Table 1 includes the comparison of the taggers in terms of performance in the first scenario. The best performing tagger is Concraft, reaching 25.2 % points (pp.) WERR on average, while the worst is WMBT with 23.2 pp. WERR. The difference between the best and the worst results is not large, but statistically significant. Performing a paired Student t-test with \(p < 0.05\) shows that the Concraft tagger is better from both the Pantera and WMBT taggers, but not from the WCRFT tagger. It should be observed that the best performing taggers (Concraft and WCRFT) use the same technique (CRF) and the same training corpus, however their results are slightly different.

Table 1. Comparison of the performance of the taggers in terms of Word Error Rate Reduction [WERR] when only morphosyntactic LM was employed.

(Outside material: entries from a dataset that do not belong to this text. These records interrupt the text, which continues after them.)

Relaxed structures from a DFT study of an In dangling bond (backed by two As and one O) near the interface of HfO2 on In-terminated InAs(001)

They can include metastable forms and reference structures, such as a clean host or a free molecule. Learned potentials proposed many of the starting structures, and made any amorphous part.

A reaction's end (As40H3Hf42In48O95, charge +1), relaxed in HSE06:
228
Lattice="12.2171 0 0 0 12.2171 0 -0.5656 0.4822 28.2393" pbc="T T T"
O 1.023 0.723 0.068
In 5.885 3.27 0.228
In 0.092 2.675 0.411
In 8.615 6.886 0.395
In 9.328 11.909 0.456
In 2.79 6.546 0.751
In 2.907 0.036 0.86
As 10.673 7.94 1.614
As 7.398 4.883 1.713
As 10.442 1.613 1.849
As 1.308 4.645 1.799
As 7.398 10.786 1.8
As 4.561 8.031 1.875
As 4.6 1.667 1.965
As 1.298 10.64 2.089
In 11.92 6.222 3.228
In 2.965 3.221 3.332
In 8.905 3.284 3.262
In 9.053 9.264 3.26
In 12.013 0.114 3.414
In 5.934 6.322 3.369
In 6.026 0.103 3.458
In 2.933 9.244 3.541
As 1.397 1.676 4.841
As 10.482 4.705 4.838
As 7.517 1.708 4.901
As 4.416 4.772 4.888
As 1.31 7.646 4.86
As 7.53 7.79 4.866
As 10.478 10.8 4.899
As 4.468 10.831 4.981
In 12.07 3.192 6.346
In 9.006 0.135 6.422
In 2.89 0.157 6.411
In 5.938 3.213 6.39
In 2.85 6.216 6.435
In 8.986 6.225 6.397
In 6.015 9.287 6.433
In 12.063 9.259 6.359
As 10.579 1.644 7.897
As 4.404 1.693 7.934
As 7.453 4.722 7.944
As 4.443 7.747 7.901
As 10.526 7.753 7.907
As 1.409 10.765 7.899
As 1.315 4.715 7.962
As 7.52 10.81 7.984
In 9.031 3.169 9.376
In 2.97 9.273 9.449
In -0.147 12.273 9.387
In 5.924 12.343 9.416
In 2.871 3.209 9.459
In 5.921 6.249 9.473
In -0.185 6.286 9.48
In 9.035 9.231 9.492
As 1.33 1.619 10.905
As 7.521 1.62 10.877
As 10.449 4.759 10.947
As 4.351 4.781 11.008
As 7.45 7.748 11.05
As 1.409 7.791 11.001
As 10.68 10.67 10.986
As 4.515 10.762 11.005
In -0.245 3.164 12.342
In 6.038 3.258 12.307
In 9.024 12.178 12.297
In 2.897 12.313 12.36
In 8.935 6.206 12.582
In 2.829 6.292 12.621
In 0.093 9.342 12.679
In 6.012 9.269 12.67
As 4.553 1.63 13.667
As 10.254 1.714 13.734
As 1.292 4.539 13.982
As 10.727 7.547 14.031
As 7.329 4.681 14.128
As 7.791 10.719 14.124
As 4.27 7.926 14.184
As 1.542 11.061 14.214
In 3.132 3.131 15.21
In 6.021 12.355 15.18
In -0.307 0.514 15.275
In 8.537 2.754 15.488
In 11.601 5.487 15.493
In 5.56 6.067 15.488
In 9.761 9.398 15.556
H 7.251 8.226 15.686
In 3.193 9.717 15.942
O 11.168 10.894 16.017
O 10.093 4.164 16.097
O 3.902 4.878 16.064
H 7.594 7.748 16.165
O 5.12 10.813 16.217
O 6.663 1.711 16.463
O 2.68 1.727 16.596
O -0.158 2.036 16.791
O 9.389 1.764 17.186
O 1.499 9.277 17.318
O 10.636 8.486 17.412
O 5.58 6.344 17.64
O 8.372 6.546 17.648
O 11.763 5.443 17.661
Hf 10.681 3.27 17.822
O 4.069 9.086 17.803
Hf -0.269 10.242 17.77
Hf 1.44 1.767 18.033
Hf 3.832 5.301 18.069
Hf 5.629 10.386 18.173
Hf 5.811 1.842 18.293
O 4.652 3.375 18.319
O 0.751 11.987 18.291
Hf 10.181 6.769 18.448
O 7.504 11.433 18.482
O 4.878 12.313 18.501
O 2.236 3.937 18.552
O 10.071 10.936 18.577
O 2.265 6.564 18.684
Hf 9.033 0.548 18.792
O 6.955 8.936 18.82
Hf 7.024 6.842 19.003
O 9.718 4.652 19.116
Hf 2.528 8.705 19.087
O 0.066 3.15 19.199
O 7.527 2.062 19.278
Hf 0.728 5.216 19.44
O 10 2.173 19.632
O 2.56 1.316 19.683
O 0.415 9.665 19.672
Hf 8.6 10.009 19.717
O 8.987 7.816 19.834
O 2.86 10.62 19.769
O 11.707 6.943 19.899
O 4.312 5.144 20.041
O 7.199 5.104 20.056
Hf 3.437 3.249 20.246
O 4.301 7.953 20.185
O 5.319 10.461 20.231
Hf 8.444 3.552 20.313
O 5.01 1.913 20.428
Hf 1.2 11.55 20.435
Hf 4.213 12.145 20.466
O 11.707 0.35 20.579
O 8.978 11.886 20.713
O 2.096 4.941 20.981
Hf 11.502 2.425 21.104
O 1.784 7.887 21.08
O 10.181 9.572 21.224
Hf -0.111 8.462 21.26
O -0.329 4.601 21.384
Hf 3.413 6.543 21.406
O 6.833 7.346 21.407
Hf 5.561 8.937 21.527
O 7.627 9.792 21.67
O 1.186 2.563 21.838
O 2.62 12.213 21.834
O 5.772 12.366 21.903
O 6.932 3.324 22.012
O 9.696 3.292 21.969
O 8.827 5.891 22.028
Hf 8.833 7.988 21.993
Hf 10.534 11.553 22.084
O 0.364 10.479 22.159
O 3.701 2.942 22.277
Hf 6.854 5.335 22.313
O 4.954 5.666 22.484
Hf 5.478 1.983 22.597
O 10.817 7.477 22.622
O 11.121 1.213 22.694
Hf 10.511 5.133 22.813
O 4.17 8.096 22.783
Hf 1.363 4.516 22.885
Hf 2.291 1.502 23.244
O 5.553 10.127 23.249
Hf 7.113 11.44 23.186
O 2.689 5.92 23.297
O 8.997 12.28 23.401
O 0.031 5.666 23.846
O 8.562 8.108 23.948
Hf 9.812 1.966 24.013
O 10.817 10.663 24.046
O 4.066 1.088 24.078
O 6.664 1.076 24.089
O 11.04 3.548 24.134
O 0.964 0.448 24.335
O 1.828 3.208 24.317
O 6.778 5.39 24.312
Hf 4.504 6.182 24.411
Hf 0.694 10.616 24.385
Hf 4.222 9.281 24.577
O 9.775 5.789 24.651
O 0.344 8.609 24.698
O 2.716 10.624 24.717
Hf 10.553 7.847 24.791
O 8.328 3.044 24.864
O 7.726 10.572 24.976
O 5.721 7.851 25.06
O 3.15 7.674 25.261
O 4.085 4.587 25.405
O 10.627 0.958 25.532
Hf 11.497 4.826 25.749
Hf 7.445 8.608 25.719
Hf 9.589 11.22 25.668
Hf 8.207 4.897 25.879
Hf 6.986 1.836 25.957
O 9.662 9.15 26.026
Hf 3.886 12.281 26.001
Hf 1.306 7.373 26.096
O 5.012 10.448 26.07
O 1.308 5.346 26.217
O 11.483 6.846 26.243
Hf 0.352 1.018 26.295
Hf 2.517 3.706 26.28
O 0.229 11.132 26.334
O 2.41 1.487 26.392
O 0.191 3.129 26.62
O 8.041 6.787 26.6
O 8.22 0.516 26.665
O 5.268 1.262 26.686
O 9.91 4.416 26.905
O 6.857 3.651 26.956
H 2.888 6.708 27.395
O 6.918 8.921 27.666
O 10.1 11.182 27.674
O 0.996 8.443 27.75
O 3.502 11.523 27.867
O 3.375 4.036 27.98
In -0.391 10.025 28.191
In 5.192 10.136 28.221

Table 2 includes the results of the comparison when both the word-level and morphosyntactic LMs were applied. Here both the absolute results and their differences are much smaller (2 orders of magnitude in case of WERR)Footnote 7. Moreover we have not observed any statistically significant differences between the taggers. The probable reason for that result is the fact, that the wLM already included important interdependencies between the grammatical classes and categories between the words and the observed improvement was so small. The other explanation could be based on the fact, that the \(\alpha \) parameter was optimized independently of the \(\beta \) parameter, thus we have reached a local maximum. Yet a scenario when both parameters are optimized at once is much more implementationally demanding and was out of scope of this paper.

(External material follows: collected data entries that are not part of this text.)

Relaxed structures from a DFT study of an adlayer of SiH3 on Si-terminated PtSi(011) (axes b < a < c)

They can include metastable forms and reference structures, such as a clean host or a free molecule. Learned potentials proposed many of the starting structures, and made any amorphous part.

A slab (H30Pt48Si58), relaxed in rev-vdW-DF2 with the first 48 atoms held:
136
Lattice="13.2958 0 0 -5.9615 11.8844 0 0 0 25" pbc="T T F"
Si 6.135 1.099 6
Si 12.101 1.52 6
Si 1.321 4.07 6
Si 7.286 4.491 6
Si -3.494 7.041 6
Si 2.472 7.462 6
Si 4.988 10.012 6
Si -2.342 10.433 6
Pt 3.877 0.831 6.859
Pt 8.06 2.352 6.859
Pt -0.938 3.802 6.859
Pt 3.245 5.323 6.859
Pt 7.544 6.773 6.859
Pt -1.569 8.294 6.859
Pt 2.729 9.744 6.859
Pt 6.912 11.265 6.859
Pt 10.164 0.376 7.21
Pt 1.167 1.826 7.21
Pt 5.35 3.347 7.21
Pt 9.648 4.797 7.21
Pt 0.535 6.318 7.21
Pt 4.834 7.768 7.21
Pt -4.279 9.289 7.21
Pt 0.019 10.739 7.21
Si 7.906 0.108 8.069
Si 10.422 2.658 8.069
Si 3.091 3.079 8.069
Si 5.607 5.629 8.069
Si -1.723 6.051 8.069
Si 0.793 8.601 8.069
Si 6.758 9.022 8.069
Si -4.021 11.572 8.069
Si 4.608 0.151 9.099
Si 7.124 2.701 9.099
Si -0.206 3.122 9.099
Si 2.31 5.672 9.099
Si 8.275 6.093 9.099
Si -2.505 8.643 9.099
Si 3.461 9.065 9.099
Si 5.977 11.615 9.099
Pt 0.567 0.984 9.958
Pt 4.866 2.433 9.958
Pt 9.049 3.955 9.958
Pt 0.051 5.405 9.958
Pt 4.234 6.926 9.958
Pt 8.533 8.376 9.958
Pt -0.58 9.897 9.958
Pt 3.719 11.347 9.958
Pt 6.94 0.477 10.23
Pt 6.367 4.928 10.249
Pt 11.185 1.951 10.283
Pt 2.118 3.444 10.27
Pt -2.679 6.401 10.255
Pt 1.555 7.902 10.277
Pt 5.796 9.391 10.271
Pt -3.281 10.879 10.254
Si 2.839 1.298 11.091
Si 8.936 1.646 11.081
Si -1.949 4.255 11.141
Si 4.124 4.61 11.077
Si 6.522 7.238 11.07
Si -0.686 7.574 11.081
Si 1.711 10.213 11.082
Si 7.76 10.585 11.157
Si -0.459 1.161 12.342
Si 5.497 1.657 12.288
Si 8.048 4.193 12.273
Si 0.668 4.587 12.306
Si 3.213 7.128 12.287
Si 9.187 7.565 12.252
Si -1.577 10.106 12.264
Si 4.365 10.532 12.29
Pt 1.516 2.362 13.046
Pt 5.696 3.958 13.03
Pt 10.032 5.391 13.024
Pt 5.199 8.325 13.004
Pt -3.914 9.887 12.991
Pt 0.397 11.343 12.955
Pt 10.486 0.95 13.052
Pt 7.804 1.909 13.148
Pt 2.988 4.837 13.146
Pt 0.881 6.888 13.067
Pt -1.807 7.829 13.142
Pt 3.578 0.396 13.155
Pt 7.229 6.353 13.154
Pt 2.419 9.317 13.174
Pt -1.232 3.397 13.403
Pt 6.657 10.793 13.443
Si 3.798 2.704 14.12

Table 2. Comparison of the performance of the taggers in terms of WERR when both word and morphosyntactic LMs were employed

Table 3 includes the comparison of the speed of the taggers. The WCRFT tagger has the best loading time – below one fifth of a second, while WMBT has the worst loading time exceeding 10 s. It should be stressed that all taggers were trained on the same corpus (1-million subcorpus of NCP), so these differences are caused only by the internal representation of the knowledge used by the taggers and the implementation of the loading procedure. When it comes to the tagging time Pantera is definitely the winner, with the tagging time (around 3.5 s) 2 times shorter than the next fastest tagger namely WCRFT. Here WMBT is the worst once again with the tagging time exceeding 200 s. It is apparent that the speed of the taggers varies significantly and should be strongly considered when choosing the optimal solution for a given settings.

Table 3. Comparison of the speed of the taggers.

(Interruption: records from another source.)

O -6.505 -11.488 -6.049
O -11.586 -8.819 -6.035
O -8.729 -6.407 -6.035
O -3.634 -3.75 -6.046
In -12.685 -12.367 -5.077
In -10.151 -10.161 -5.077
In -5.078 -10.151 -5.081
In -7.612 -7.954 -5.077
In -2.53 -7.312 -5.106
In -5.057 -5.08 -5.075
In -7.6 -2.874 -5.071
In -5.072 -0.038 -5.068
O -8.728 -11.505 -4.113
O -6.483 -6.413 -4.114
O -1.411 -3.768 -4.109
O -11.497 -11.144 -3.655
O -6.412 -9.179 -3.654
O -9.182 -8.735 -3.748
O -3.697 -6.057 -3.658
O -6.034 -3.652 -3.738
O -4.104 -1.437 -3.733
In -10.145 -12.703 -2.887
In -5.07 -7.615 -2.883
In -7.952 -10.159 -2.553
In -7.271 -5.072 -2.549
O -3.75 -4.095 -1.42
O -6.038 -6.493 -1.349
O -8.727 -8.817 -0.991
In -10.151 -10.152 -0.031

A periodic cell (In64O95Se, charge +3, atomic moments summing to 0.7 μB), relaxed in r2SCAN:
160
Lattice="-10.1568 -10.1568 0 -10.1568 0 -10.1568 0 -10.1568 -10.1568" pbc="T T T"
In -10.161 -10.135 -20.267
O -11.59 -11.515 -19.388
O -14.28 -13.781 -18.958
O -16.585 -16.184 -18.865
In -13.069 -15.223 -17.759
In -12.395 -10.23 -17.825
In -15.266 -12.677 -17.422
In -10.124 -7.566 -17.444
O -11.159 -11.651 -16.667
O -8.685 -9.072 -16.718
O -16.09 -18.899 -16.64
O -14.284 -16.628 -16.556
O -16.589 -14.234 -16.635
O -13.894 -11.102 -16.64
O -18.899 -16.545 -16.187
O -13.811 -13.871 -16.204
In -9.188 -11.067 -16.161
O -11.588 -8.89 -15.96
In -17.568 -17.971 -15.443
In -12.723 -12.345 -15.262
In -12.725 -17.412 -15.214
In -15.222 -15.176 -15.214
In -10.178 -15.198 -15.242
In -17.794 -12.995 -15.21
In -5.133 -10.175 -15.22
Se -10.652 -9.523 -14.572
O -13.912 -18.954 -14.252
O -16.637 -16.529 -14.269
O -13.828 -8.786 -14.253
O -11.544 -13.763 -14.226
O -8.648 -11.6 -14.171
O -11.146 -16.603 -13.883
O -16.217 -13.775 -13.884
O -14.223 -11.565 -13.884
O -11.531 -10.907 -13.884
O -6.653 -9.124 -13.902
O -11.078 -6.513 -13.896
O -13.899 -16.171 -13.795
O -8.792 -14.33 -13.803
O -18.99 -14.234 -13.795
In -15.253 -17.734 -13.022
In -10.073 -12.786 -12.977
In -17.455 -15.199 -12.692
In -12.365 -15.216 -12.67
In -2.908 -10.126 -12.676
In -12.364 -5.033 -12.689
In -7.875 -10.268 -12.643
In -13.158 -10.108 -12.632
In -10.185 -17.751 -12.334
In -15.244 -12.693 -12.346
In -5.061 -12.7 -12.317
In -10.279 -7.559 -12.272
O -8.839 -16.19 -11.561
O -13.902 -14.249 -11.566
O -16.582 -11.116 -11.574
O -11.542 -9.2 -11.559
O -8.849 -6.058 -11.605
O -11.521 -19.325 -11.519
O -11.137 -13.798 -11.471
O -9.188 -11.584 -11.482
O -6.384 -11.145 -11.543
O -14.291 -8.681 -11.473
O -4.151 -8.714 -11.487
O -6.085 -6.481 -11.511
O -11.125 -3.643 -11.492
O -19.346 -11.564 -11.415
O -8.78 -8.807 -11.369
O -11.599 -16.563 -11.094
O -16.677 -13.888 -11.115
O -6.522 -13.883 -11.109
O -13.816 -11.496 -11.12
O -3.658 -11.476 -11.118
O -11.647 -6.396 -11.118
In -7.633 -17.39 -10.156
In -15.215 -10.152 -10.181
In -10.187 -10.16 -10.152
In -7.638 -7.276 -10.194
In -10.165 -5.097 -10.183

The table also includes the information of the version of taggers. Only in one case (Concraft), the version was given explicitly. In the other cases we provided the Git or SVN revisions of the particular versions that were used in the test. When comparing with our previous test [13] we might observe that only two taggers are actively developed (WCRFT and Concraft). Both of them made significant improvements in the tagging time (in case of WCRFT it was 4-fold). We should also note, that the loading time of Concraft can be reduced to 0, since the system implements a client-server architecture and the model might be preloaded before the tagging is performed.

5 Conclusion

The general results of the taggers comparison are as follows: both of the actively maintained taggers, i.e. WCRFT and Concraft offer similar results both in terms of accuracy of the tagging and the tagging speed. Concraft installation is simple, assuming you have Haskell and Cabal installed. WCRFT installation is more demanding, since it requires more dependencies to be installed by the user. Pantera offers the highest speed of tagging, but WCRFT is caching up (2 times longer tagging time at present). WMBL does not offer any improvement neither in tagging accuracy nor in speed – this is probably the primary reason it is no longer developed.

Regarding the application of morphosyntactic LMs in ASR: a sole mLM offers significant recognition improvement, compared to the output produced by HTK. Yet if a word-level LM is involved, the improvement is negligible and probably is not worth the extended recognition time.